Speech Technology: How can interruptions derail a normal IVR interaction?
Nandini Stocker: The term that we use in the industry is turn-taking issues. In normal human-to-human conversations, there are certain signals we give each other to either yield or take our turn speaking. The simplest example is a question: There is a certain syntax and intonation we use to indicate that it's a question and the other person can almost hear the question mark.
With a speech application, there is usually a series of questions and answers, and there is this concept of a barge-in where the person can interrupt the system and answer the question at any time. Where things start to fall apart is when responses happen at the wrong time, and the system could not anticipate it and doesn't respond the same way a human might.

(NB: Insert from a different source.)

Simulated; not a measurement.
{"formula": "Be2SnGeP4", "space_group": "I-4", "property": "point defect", "of": {"defect": "Ge on Sn's site"}, "method": {"name": "HSE06 supercell at one k-point, with the atoms held where r²SCAN left them after a search in PBEsol, and corrected for its size", "program": "VASP 6.6.1, with our DFT code for the band gap and the permittivities, and pydefect 0.10.1 for the correction"}, "notes": ["Charges from +2 to −2 were calculated, in a supercell of 48 atoms whose images lie 9.9 Å apart. There, at one mean-value k-point, away from Γ, VASP relaxed 14 defect structures with PBEsol, and then, with r²SCAN, the best at each charge that the defect held. A relaxation stops, often at its first step in the second functional, once it is predicted to gain under 4 meV more in the first or 8 meV in the second, and that gain is counted. One that runs out of steps may have up to 50 meV left. The size correction (after Kumagai and Oba) uses a static permittivity of 11.3 to 11.4 by axis.", "An electron that might trap itself beside it wasn't sought. Only the nearest neighbours are listed, so longer bonds may be left out.", "The remaining notes are on the crystal's structure and ground state.", "The gap in r²SCAN is typically 20 to 30% too narrow, by our tests."], "structure": {"cell": {"a": 5.298, "c": 10.646}, "sites": [["Be", "2a", 0, 0, 0], ["Be", "2c", 0, 0.5, 0.25], ["Sn", "2b", 0, 0, 0.5], ["Ge", "2d", 0, 0.5, 0.75], ["P", "8g", 0.2121, 0.235, 0.1302]], "relaxed_in": "r²SCAN", "starting_structure": "a calculated one from the Open Quantum Materials Database"}, "values": {"host_band_gap_eV": 1.63, "stable_charges": [0], "transition_levels": []}, "ground_state": {"method": "r²SCAN", "program": "our DFT code", "energy_above_hull_meV_per_atom": 15, "magnetic_order": "none"}, "notes_on_the_results": {"notes": ["VASP then ran HSE06 on one of the defect's structures and on the perfect cell, with the atoms held. Those are the states that were stable in r²SCAN or might become so, and the hybrid hasn't tested any other charge. The valence-band top is the perfect cell's highest level, moved by r²SCAN's step from its k-point to the true top, and the gap of 1.6 eV is HSE06's by our DFT code. These values leave out spin–orbit coupling, which narrows the ground state's gap by 0.03 eV.", "The defect is neutral at every Fermi level, with no level found in the gap. No positive state was found to be stable in the gap. No negative state was found to be stable in the gap.", "Counting from the valence-band top, the study from r²SCAN's energies, in the same gap, has no level in the gap.", "At a charge of 0, it has 4 P at 2.35 Å, where Sn had 4 P at 2.49 Å."], "on_the_method": {"known_error": "This sort of defect wasn't checked systematically, but donors' levels deeper than 0.1 eV were 0.3 eV from measured ones on average, and anion vacancies' 0.5 eV."}}, "run_times": {"this_property": ["Our DFT code, r²SCAN single point (8 atoms, 75 k-points): 8 s on 4 vCPUs (Intel Xeon Platinum 8259CL).", "Our DFT code, HSE06 single point with band energies, 2 runs (8 atoms, 5×5×5 k-mesh): 53 s (bands at 1 k-point) and 65 s (bands at 3 k-points) on 16 vCPUs (Intel Xeon).", "Our DFT code, r²SCAN single point with band energies (8 atoms, 128 k-points, bands at 4 k-points): 6 s on 4 vCPUs (AMD EPYC).", "Our DFT code, r²SCAN DFPT Γ-point phonons, permittivity and Born charges with their ground state (8 atoms, 144 k-points, further k-points of its own for the field's response): 26 s on 16 vCPUs (AMD EPYC).", "pydefect, finite-size charge corrections, 11 runs: 2 to 3 s each on 4 vCPUs (AMD EPYC), summing to 26 s.", "Its runs, timed or not, include those on the perfect crystal, and the semilocal search for the defect's structures."]}}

In face-to-face conversations, interruptions happen all the time, but we almost always know what to do and we can usually recover quite easily. Once the conversation moves to the phone, you've already lost the advantages of some of the more effective visual cues, like gesticulation or facial expressions. Now, add on top of that, mobile connections add delays that make it more difficult to communicate.
If there's even a slight delay in a phone conversation, you could start talking over one another, and it creates a lot of problems for the speech application.

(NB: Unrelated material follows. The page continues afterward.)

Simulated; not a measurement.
{"formula": "Rb2U2VS6", "space_group": "C2/m", "property": "band gap", "method": {"name": "HSE06, without phonons or spin–orbit coupling", "program": "dft", "known_error": "We have no test on such magnets, and in our tests on four magnetic dioxides of actinides HSE06 missed the measured gap by 0.3 eV on average."}, "notes": ["The least direct gap is taken within one spin.", "HSE06's band edges were sought on its k-mesh, at points where the ground state's bands lie at or near their edges, and where its own levels pointed to a narrower gap. So a place that symmetry doesn't fix is usually taken from those bands, and is only rough.", "HSE06 can open a false gap in a magnetic chalcogenide, pnictide or intermetallic compound of V, Cr, Fe, Co or Ni that is really a metal, or make a real gap far too wide: in one of our tests three times the measured one.", "HSE06 with spin–orbit coupling isn't set up here for magnets.", "Spin–orbit coupling, which is left out, splits a partly filled f shell, and may change this gap markedly.", "Coordinates of k are in the reciprocal axes of the conventional cell.", "The remaining notes are on the crystal's structure and ground state.", "A partly filled 5f shell has several states in r²SCAN, and a calculation can end in one that is up to 0.1 eV per atom above the lowest, with another gap and another ranking of the magnetic orders.", "The ground state's moments on uranium are the spins alone, without the orbital moments that spin–orbit coupling brings. The real moments on uranium, and their order, may be quite different, or they may vanish.", "r²SCAN puts the filled 5f levels of uranium too high and the empty ones too low, which can close a gap, and then makes its magnetic order unreliable.", "r²SCAN+rVV10 can give a metal moments that are too large, or that the real one lacks, and can choose the wrong order."], "caution": "Some of these results are doubtful; see the notes after them.", "values": {"band_gap_eV": 1.73, "gap_type": "indirect", "valence_top_at": "zone-boundary point k = (0, 1, 0)", "conduction_bottom_at": "Γ", "least_direct_gap_eV": 1.88, "least_direct_gap_at": "near k = (0, 0.5, 0)", "band_gap_with_spin_orbit_eV": null}, "structure": {"cell": {"a": 6.75, "b": 11.578, "c": 8.1, "beta": 106.22}, "sites": [["Rb", "4g", 0, 0.1679, 0], ["U", "4h", 0, 0.3342, 0.5], ["V", "2c", 0, 0, 0.5], ["S", "4i", 0.254, 0, 0.3162], ["S", "8j", 0.2223, 0.1597, 0.6863]], "relaxed_in": "r²SCAN+rVV10", "starting_structure": "a calculated one from the Alexandria database"}, "ground_state": {"method": "r²SCAN+rVV10", "program": "dft", "energy_above_hull_meV_per_atom": 34, "band_gap_eV": 0.0, "band_gap_with_spin_orbit_eV": 0.0, "magnetic_order": "ferromagnetic", "kind_of_order_is_decided_in_this_method": false}, "notes_on_the_results": {"notes": ["Both edges belong to the majority spin.", "HSE06's state is the lower of two that were found with the d or f orbitals filled differently, by 47 meV per atom.", "The structure was relaxed as a metal's, since r²SCAN+rVV10 leaves it no gap.", "The remaining notes are on the crystal's structure and ground state.", "The magnetic order is undecided, since the lowest states are too close to rank with confidence.", "The ground state's bands, in r²SCAN+rVV10, touch or overlap only slightly, and that functional can close a real gap."]}, "run_times": {"this_property": ["HSE06 single point with band energies, 2 runs (11 atoms, 48 k-points, bands at 8 k-points, spin-polarised): 6.4 to 23 min each on 16 vCPUs (Intel Xeon).", "PBEsol+U single point, 2 runs (11 atoms, 12 k-points, spin-polarised): 22 to 98 s each on 4 vCPUs (Intel Xeon).", "PBEsol+U search for the lowest filling of the orbitals (11 atoms, 12 k-points, spin-polarised, light settings): 1.9 min on 4 vCPUs (Intel Xeon).", "Together these used 8.0 vCPU-hours."]}}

So what does this do to the typical interaction?
A variety of things can happen inside a speech application itself. The least egregious is probably that the caller hears that he wasn't recognized and gets a re-prompt. It's the least egregious because at least the caller knows what happened and how to get back on track.

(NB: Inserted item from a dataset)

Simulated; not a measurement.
{"formula": "Y4GaSbS9", "space_group": "Aea2", "property": "Mössbauer parameters", "of": {"nucleus": "121Sb"}, "method": {"name": "r²SCAN", "program": "dft", "known_error": "In our tests its isomer shifts missed 16 measured ones by 0.5 mm/s on average, and its quadrupole couplings missed 83 measured ones of various elements, three of them Sb's, by 10% in the median."}, "notes": ["The parameters are for atoms at rest. Velocities are for the γ ray of 37.13 keV. The coupling is eQVzz, for the ground level's tabulated quadrupole moment Q of −543 mb (Stone, IAEA, INDC(NDS)-0833, 2021).", "The isomer shift is against InSb, from the density at the nucleus by a straight line that is fitted to the measured shifts of 16 sites. In our tests that line put InSb itself at +0.47 mm/s, and not at zero. How well it ranks similar crystals hasn't been tested.", "Spin–orbit coupling is left out, which can move the gradients at and beside Sb. In our tests it moved some heavy elements' by next to nothing, and Bi's in Bi₂Se₃ by over half.", "The remaining notes are on the crystal's structure and ground state.", "The gap in r²SCAN is typically 20 to 30% too narrow, by our tests."], "values": {"sites": {"Sb": {"isomer_shift_mm_per_s": -4.58, "quadrupole_coupling_mm_per_s": 11.25, "Vzz_1e21_V_per_m2": -25.7, "asymmetry": 0.65, "Vzz_axis": "at 41° to its shortest bond (to S)"}}}, "structure": {"cell": {"a": 13.515, "b": 13.885, "c": 14.133}, "sites": [["Y", "8b", 0.0992, 0.1713, 0], ["Y", "8b", 0.104, 0.1096, 0.453], ["Y", "8b", 0.1868, 0.1658, 0.7187], ["Y", "8b", 0.1891, 0.3902, 0.4917], ["Ga", "8b", 0.0901, 0.3946, 0.227], ["Sb", "8b", 0.1143, 0.4209, 0.7633], ["S", "4a", 0, 0, 0.0079], ["S", "4a", 0, 0, 0.6344], ["S", "8b", 0.0141, 0.1926, 0.8192], ["S", "8b", 0.0699, 0.2543, 0.5744], ["S", "8b", 0.0817, 0.0943, 0.2567], ["S", "8b", 0.0994, 0.4099, 0.936], ["S", "8b", 0.1881, 0.3005, 0.1321], ["S", "8b", 0.1969, 0.4862, 0.3154], ["S", "8b", 0.2446, 0.232, 0.3872], ["S", "8b", 0.2464, 0.0579, 0.0709]], "relaxed_in": "r²SCAN", "starting_structure": "a measured one from the Crystallography Open Database"}, "ground_state": {"method": "r²SCAN", "program": "dft", "energy_above_hull_meV_per_atom": 0, "magnetic_order": "none"}, "notes_on_the_results": {"notes": ["By Löwdin's projections, Sb's valence shell holds 1.78 s and 2.42 p electrons, of which the p orbital along the axis of Vzz holds 0.97 electrons, and the two across it 0.73 each on average. These counts move charge from anions to cations, so they compare only between sites with like neighbours, and to about 0.03 electron. In our tests such counts followed large changes of a gradient, but not always those of about 10%. In a few test crystals an s electron was worth about −19 mm/s of shift, and a p electron +1."]}, "run_times": {"this_property": ["r²SCAN single point with electric field gradients (60 atoms, 32 k-points): 61 s on 16 vCPUs (AMD EPYC).", "r²SCAN single point (60 atoms, 32 k-points): 76 s on 16 vCPUs (AMD EPYC).", "Together these used 37 vCPU-minutes."]}}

Far worse are things like a feedback loop, where the caller thinks it's his turn to talk and so he starts talking, then he hears the system start to respond, and he stops talking because he thinks the system is going to ask him something else. Meanwhile, barge-in was triggered and an error was hit, and the caller doesn't know what's going on so he starts again.
Worse yet, the caller answers the next question without ever even hearing it.
Where do these interruptions occur? Is there a particular point in the conversation where they happen more often?
There are a couple of issues here. The simplest—and one that most people understand but don't always know what to do about—is noise. There could be some noise that the system tries to compensate for but it has interrupted the question, and the caller doesn't even know he was being asked a question.
Another issue is timing. In human conversations, there can be awkward pauses or thoughtful pauses. In a speech application, there could be processing delays or a data dip into a back-end database, and the caller has no idea that this kind of thing is going on. He might think it's his turn to talk when that's not necessarily the case; instead, there's some kind of processing going on before we get to the next question.
But the really big problem here is the prompt structure. Speech applications are trying to solve complex business challenges, and they are trying to get some kind of a response from the caller. But with the bulk of the applications out there, there is a bit of an imbalance. The designers are trying to pack too much into a single question. It's quite common to see a system that will ask the caller for a piece of information, pause, and then give some additional instruction. The pause is just awkward enough where the caller starts talking, and it overlaps with the instruction, so he stops, and then the whole turn-taking issues start.
Then there's the problem of giving such a large bunch of options without an appropriate pause for the caller to jump in with his answer.